For the better part of four years I’ve been hit up at least once a week (more in the warm weather months) about the proper ratio of iced coffee to La Croix seltzer people should mix to create a “Pensacola,” a drink that became Internet famous after I made one in the Vox Media office in Washington, D.C., during a meeting about NFL coverage. The second most frequent question asked is when Pensacola season starts.

The answer to both questions is: whatever and whenever. Go with God and mix in some Malibu if you’re feeling froggy.

A “Pensacola” is any black iced coffee mixed with Coconut flavored La Croix, over ice. I “created” this “recipe” after falling in love with a hangover solution in Nashville called coffee soda. If you’re unfamiliar, coffee soda is a local culinary invention, like hot chicken, mainly used to spruce up menu staples at tourist traps.

I got hooked on coffee soda at a place called Pinewood Social, which as of this writing no longer lists the drink on its menu. Whether I was taking a source to lunch or meeting a coach during convention season, coffee soda was a way to off-ramp my hangovers with less acidity than the usual four to six cups of black coffee I normally drink in the morning. The added benefit of coffee soda was a healthy amount of simple syrup to “help” my blood sugar after a night of castigating my liver.

If you visit Nashville, you can find coffee soda on a lot of menus. It’s usually made from four or five different ingredients (coffee, club soda or seltzer, lemon or lime, some kind of sweetener). At home, I needed to simplify the process and remove the sugar, and in 2017 everyone was drinking LaCroix. And if you bought a variety pack of La Croix, you had a can of the Coconut flavor no one wanted to drink on its own.

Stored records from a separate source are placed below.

| Compound | Symmetry | Functional | Energy distance from the lowest conduction band to the next [eV] |
|---|---|---|---|
| ScAgGeSe3 | P4/mmm | ML-r2SCAN | 0.2 |
| BaZrInOF5 | P21 | ML-r2SCAN | 0.1 |
| Fr2ThBr6 | Fm-3m | ML-r2SCAN+rVV10 | 0.0 |
| Cd2H3Br | P-3m1 | ML-r2SCAN | 1.9 |
| GaPSe4 | P222 | ML-r2SCAN+rVV10 | 0.1 |
| Lu2MoO6 | P321 | ML-r2SCAN | 0.0 |
| Rb3K3MgI8 | R-3m | ML-r2SCAN+rVV10 | 0.8 |
| Mg4As2S | I4/mmm | ML-r2SCAN | 0.5 |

The name “Pensacola” comes from my real, unironic love of Pensacola Beach, Fla. If you live in the SEC footprint, the place where you get sunburned two weeks a year is advertised on the back of your Lexus just as prominently as the Tide or Dawgs. Pensacola is a panhandle beach town sneered at by the ruling class of pudgy, well-heeled insurance dads in favor of sentient Vineyard Vines display ads like Seaside or Alys Beach. I love Pensacola. I love the oil rig workers and hairstylists from Oklahoma who vacation there, and I love that we run into absolutely no one from Ole Miss because LSU sidewalk alumni with neck tattoos and lit Winstons chased them to the actual set of “The Truman Show.” If that paints you a picture, that picture probably tastes like drinking sunscreen, which is the mouthfeel of a La Croix. And Pensacola has “cola” in its name. It just works.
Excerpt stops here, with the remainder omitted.